Electrochemical Chlorine Shuttle from PVC Waste to Vinyl Ether Acceptors for the Synthesis of Biodegradable Polyester Precursors

Poly(vinyl chloride) (PVC) remains one of the most widely produced polymers globally but poses significant environmental and energetic challenges due to its high chlorine content, low recyclability, and the energy-intensive nature of both production and disposal. Here, a sustainable electrochemical approach is reported for the dechlorination of PVC and simultaneous synthetic generation of cyclic acetals, precursors for biodegradable polyesters, employing a Cl$_2$-shuttle reaction onto vinyl ethers. By systematic electrochemical screening and a Design of Experiments (DoE) optimization strategy, high yields of cyclic acetal formation and elevated dechlorination rates of up to 94% for PVC are achieved.

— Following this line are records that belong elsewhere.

Estimates, from a fitted model

For each compound: ML-estimated energy gap [eV]; ML-estimated volume per atom [Å³ per atom]; ML-estimated thermal conductivity [W/mK]
AlS4As2Cl = 2.34 25 1.3
TlGa0.75Te2In0.25 = 0.94 31 0.44
MgAu3O = 1.22 15.3 19
GeS0.7Se0.3 = 1.45 21 1.4
CeS0.5Se0.5O = 1.87 19.1 2.5
CrAsO₄ = 3.19 11.3 9
Al0.9Ga0.1As0.83Sb0.17 = 1.79 24 12
Na₂SrSiO₄ = 5.53 13.4 2.0
HoAgSe₂ = 1.80 25 0.9
CsSnI2Cl = 1.55 42 0.45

The resulting polymer retains its structural integrity and exhibits internal plasticization via covalent recombination with phthalate plasticizer fragments. This shows that beyond chlorine recovery, the process opens up attractive upcycling pathways through tunable thermal properties of partially dechlorinated PVC. Additionally, our method is tolerant to common plastic additives and applicable to real PVC waste streams, highlighting its robustness and industrial potential. The broad scope of accessible cyclic acetals expands the utility of the reported process using PVC as a chlorine source, providing a platform to produce valuable monomer precursors and enabling facilitated access to versatile, biodegradable polyester materials.